Michael Giberson
Congress asked the National Research Council to evaluate the economics and environmental effects of the advanced biofuels mandate in the Renewable Fuels Standard (“RFS2”). The result? It isn’t pretty: barring unforeseen technological advances that dramatically reduce costs or oil prices consistently in the neighborhood of $190 a barrel or higher, RFS2 just doesn’t make much sense.
The real kicker is that the environmental benefits are uncertain and not necessarily positive. That is to say, promoting cellulosic ethanol, the supposedly more-environmentally friendly high-tech version of the fuel, may make the environmental worse.
The news was not welcomed at the Department of Agriculture. Agriculture Secretary Tom Vilsack sneered, “Facts? We don’t need no stinking facts.”

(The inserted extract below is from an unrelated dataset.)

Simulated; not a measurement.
{"formula": "Ba2Sr3Ga5Sn", "space_group": "P-6m2", "property": "optical response and colour of a metal", "method": {"name": "r²SCAN", "program": "dft", "known_error": "In our tests on 21 metals, its reflectance near 633 nm missed the measured one by 4 percentage points in the median, but by 19 to 28 in copper, TiN and AuAl₂, and in an earlier test by 38 in VN."}, "notes": ["The spectrum is that of independent particles, without local fields or spin–orbit coupling. The free electrons' damping isn't calculated, but taken as 0.1 eV. The transitions between bands are smeared by 0.1 eV, and their lifetimes, which would smooth peaks and dips, are left out.", "A reflectance is a flat surface's at normal incidence, and the colour is that of its mirror reflection in daylight. They and ε are means over polarisations. The film is free-standing and has that mean ε, and the sunlight is AM1.5G. The sphere is far smaller than the wavelength, and a value for a range is a mean over photon energy. The dip is the lowest clear local minimum from 390 to 750 nm, and its place is only rough.", "The lowest plasmon is taken as the first energy at which ε₁ rises through zero with an ε₂ under 2, or under 5 if that zero is sharp. The strongest peak of energy loss can lie far higher. Over 8 eV ε₁ often grazes zero, so the plasmon can be many eV wide, and another zero could have counted. Its energy hasn't been tested against measurement."], "values": {"unscreened_plasma_energy_of_free_electrons_eV": 2.26, "least_unscreened_plasma_energy_over_polarisations_eV": 1.47, "polarisation_of_plasmon_and_onset": "across c", "lowest_plasmon_eV": 10.77, "interband_onset_eV": null, "reflectance_percent": {"450 nm": 47, "550 nm": 55, "633 nm": 49, "650 nm": 50}, "permittivity_at_633_nm": {"ε1": 3.4, "ε2": 18}, "dip_in_reflectance": {"wavelength_nm": 440, "reflectance_percent": 46}, "interband_ε2": {"0.5 eV": 12, "0.75 eV": 18, "1 eV": 31, "1.25 eV": 27, "1.5 eV": 32, "2 eV": 18, "3 eV": 13, "5 eV": 5.3}, "colour_CIELAB": {"L*": 78, "a*": -5, "b*": 5, "C*": 7}, "sunlight_absorbed_by_an_opaque_piece_percent": 47, "daylight_through_a_10_nm_film_percent": 24, "width_of_hyperbolic_range_eV": 0.0, "absorption_of_a_small_sphere_in_water_um2_per_um3": {"400 to 700 nm": 17, "700 to 1350 nm": 4.5}, "mean_interband_ε2_from_800_to_2500_nm": 25}, "structure": {"cell": {"a": 5.852, "c": 10.718}, "sites": [["Ba", "2g", 0, 0, 0.2011], ["Sr", "1c", "1/3", "2/3", 0], ["Sr", "2i", "2/3", "1/3", 0.3316], ["Ga", "2h", "1/3", "2/3", 0.3195], ["Ga", "3k", 0.1551, 0.8449, 0.5], ["Sn", "1e", "2/3", "1/3", 0]], "relaxed_in": "r²SCAN", "starting_structure": "a calculated one from the Open Quantum Materials Database"}, "ground_state": {"method": "r²SCAN", "program": "dft", "energy_above_hull_meV_per_atom": 36, "magnetic_order": "none"}, "notes_on_the_results": {"notes": ["The free electrons' plasma energy is 2.26 eV (2.6 across c and 1.5 along c). The plasmon is given for light polarised across c, where the crystal conducts best. That polarisation's ε₁ first rises through zero at 0.47 eV, but with an ε₂ of 22 that is too damped to count as a plasmon. The lowest zero that is sharp, or has little loss, is the plasmon at 10.77 eV.", "Up to 8 eV, the mean ε₂ of the transitions between bands has a local peak of 33 at 1.4 eV. For light polarised across c, the ε₂ of the transitions between bands is already over 1 at 0.3 eV, the lowest energy that is looked at, so no onset is given. A clear window, in which it stays under 1 just above the plasmon, is looked for only where the plasmon lies under 5 eV.", "At 633 nm, depending on the polarisation, it reflects 51% across c and 47% along c, a contrast of 4 points.", "The absorption of a small sphere of it in water has no strong, clear peak between 0.5 and 5 eV, but rises to 99 μm² per μm³ by 5 eV. The sphere's plasmon needs ε₁ near −3.5 and a small ε₂.", "From 2.60 eV to 3.18 eV, ε₁ is negative for one polarisation and positive for another, and that is the widest of several such stretches. But to count as hyperbolic it has to be larger in size than ε₂ in both, and no such range is 0.05 eV wide. Within that stretch it comes nearest at 2.77 eV, where ε is −2.0 + 12i across c and 2.0 + 13i along c."]}, "run_times": {"this_property": ["r²SCAN single point with independent-particle optics (11 atoms, 256 k-points, 177 bands, k·p interpolation between the k-points): 2.4 min on 4 vCPUs (AMD EPYC)."]}}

Well, not exactly in those words, but here he is quoted in the Des Moines Register:
Agriculture Secretary Tom Vilsack slammed the study as based on old data. “I think it’s unfortunate that reports that are based in my view on somewhat outdated information are basically suggesting we should give up the ghost,” he told reporters. He did not provide examples of data in the study that he considered outdated.
I ask you, is this the kind of “science-based” response you expected from this administration? The story also notes that the RFS2 mandate “calls for motorists to use 500 million gallons of cellulose-based fuel [in 2012] but the government estimates that as little as 3.5 million gallons will actually be produced.” So much for technology-forcing policies.

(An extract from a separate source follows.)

0.8333, 0.3265], ["H", 0.6667, 0.6667, 0.3265], ["H", 0.6667, 0.1667, 0.3265], ["H", 0.8333, 0.5, 0.3265], ["H", 0.0, 0.8333, 0.3265], ["H", 1.0, 0.3333, 0.3265], ["Ga", 0.9997, 0.5001, 0.9996], ["Ga", 0.1692, 0.8358, 0.9992], ["Ga", 0.0019, 0.0006, 0.0017], ["Ga", 0.1654, 0.3349, 0.999], ["Ga", 0.3349, 0.6675, 0.9984], ["Ga", 0.332, 0.1676, 0.0004], ["Ga", 0.5018, 0.4988, 0.9986], ["Ga", 0.6697, 0.8318, 0.0022], ["Ga", 0.5054, 0.9991, 0.0007], ["Ga", 0.6655, 0.3302, 0.9993], ["Ga", 0.8349, 0.6656, 0.0011], ["Ga", 0.8355, 0.1673, 0.0008], ["N", 0.1686, 0.6685, 0.012], ["N", 0.337, 0.0002, 0.0123], ["N", 0.1659, 0.1694, 0.0136], ["N", 0.3346, 0.5004, 0.0116], ["N", 0.5015, 0.831, 0.0133], ["N", 0.4998, 0.333, 0.0127], ["N", 0.6677, 0.6645, 0.0134], ["N", 0.8349, 0.0006, 0.0141], ["N", 0.6685, 0.1672, 0.0134], ["N", 0.8317, 0.4981, 0.0129], ["N", 0.0027, 0.8325, 0.0134], ["N", 0.0002, 0.3349, 0.0131], ["Ga", 0.1672, 0.667, 0.0523], ["Ga", 0.3337, 1.0, 0.0526], ["Ga", 0.1668, 0.1677, 0.0531], ["Ga", 0.3337, 0.5001, 0.0521], ["Ga", 0.4996, 0.8326, 0.0531], ["Ga", 0.5002, 0.3336, 0.0526], ["Ga", 0.6665, 0.6658, 0.0532], ["Ga", 0.8338, 0.0005, 0.0535], ["Ga", 0.667, 0.1671, 0.053], ["Ga", 0.8331, 0.4993, 0.0528], ["Ga", 0.0007, 0.8331, 0.0532], ["Ga", 0.0004, 0.3337, 0.0528], ["N", 0.0, 0.5, 0.066], ["N", 0.1667, 0.8333, 0.066], ["N", 0.0, 0.0, 0.066], ["N", 0.1667, 0.3333, 0.066], ["N", 0.3333, 0.6667, 0.066], ["N", 0.3333, 0.1667, 0.066], ["N", 0.5, 0.5, 0.066], ["N", 0.6667, 0.8333, 0.066], ["N", 0.5, 0.0, 0.066], ["N", 0.6667, 0.3333, 0.066], ["N", 0.8333, 0.6667, 0.066], ["N", 0.8333, 0.1667, 0.066], ["Ga", 0.0, 0.5, 0.1059], ["Ga", 0.1667, 0.8333, 0.1059], ["Ga", 0.0, 0.0, 0.1059], ["Ga", 0.1667, 0.3333, 0.1059], ["Ga", 0.3333, 0.6667, 0.1059], ["Ga", 0.3333, 0.1667, 0.1059], ["Ga", 0.5, 0.5, 0.1059], ["Ga", 0.6667, 0.8333, 0.1059], ["Ga", 0.5, 0.0, 0.1059], ["Ga", 0.6667, 0.3333, 0.1059], ["Ga", 0.8333, 0.6667, 0.1059], ["Ga", 0.8333, 0.1667, 0.1059], ["N", 0.1667, 0.6667, 0.119], ["N", 0.3333, 1.0, 0.119], ["N", 0.1667, 0.1667, 0.119], ["N", 0.3333, 0.5, 0.119], ["N", 0.5, 0.8333, 0.119], ["N", 0.5, 0.3333, 0.119],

The politics of advanced biofuels are interesting in that most of the political support for the current version of ethanol-as-corporate-welfare is driven by Midwestern agribusiness interests, and especially corn growers. RFS2-quality fuels need not be corn based and hypothetically could be grown elsewhere, and I think that makes the current ethanol caucus at best a weak proponent of RFS2. But at present, corn-based ethanol needs RFS2 as a fig leaf to cover its own inadequacies as a pro-environment policy. In this political drama, current ethanol plays “bridge biofuel” to the forthcoming glories of advanced biofuels.
Well those forthcoming glories are highly uncertain of environmental benefit, but fairly certain to be expensive. We don’t want to go there, we don’t need the bridge.
As a note, that was initially chaired by Lester Lave, who died earlier this year while the committee was still putting this together. He was a great policy economist and did some great work in the areas of benefit-cost analysis and risk analysis. Indeed, Risk Analysis published a special journal with a collection of his best work. It is definitely worth a look for anyone interested in regulatory policy.
Thanks for passing along that note David. I was just today looking up some relatively early literature on the economics of – ethanol I think, or maybe automobile fuel economy (I have students working on both topics and now I don’t remember which it was) – and noted how often Lester Lave’s name showed up. Definitely a major contributor to energy regulatory and policy work.
So would this type of situation still occur if donations to government organizations were 100% tax deductible?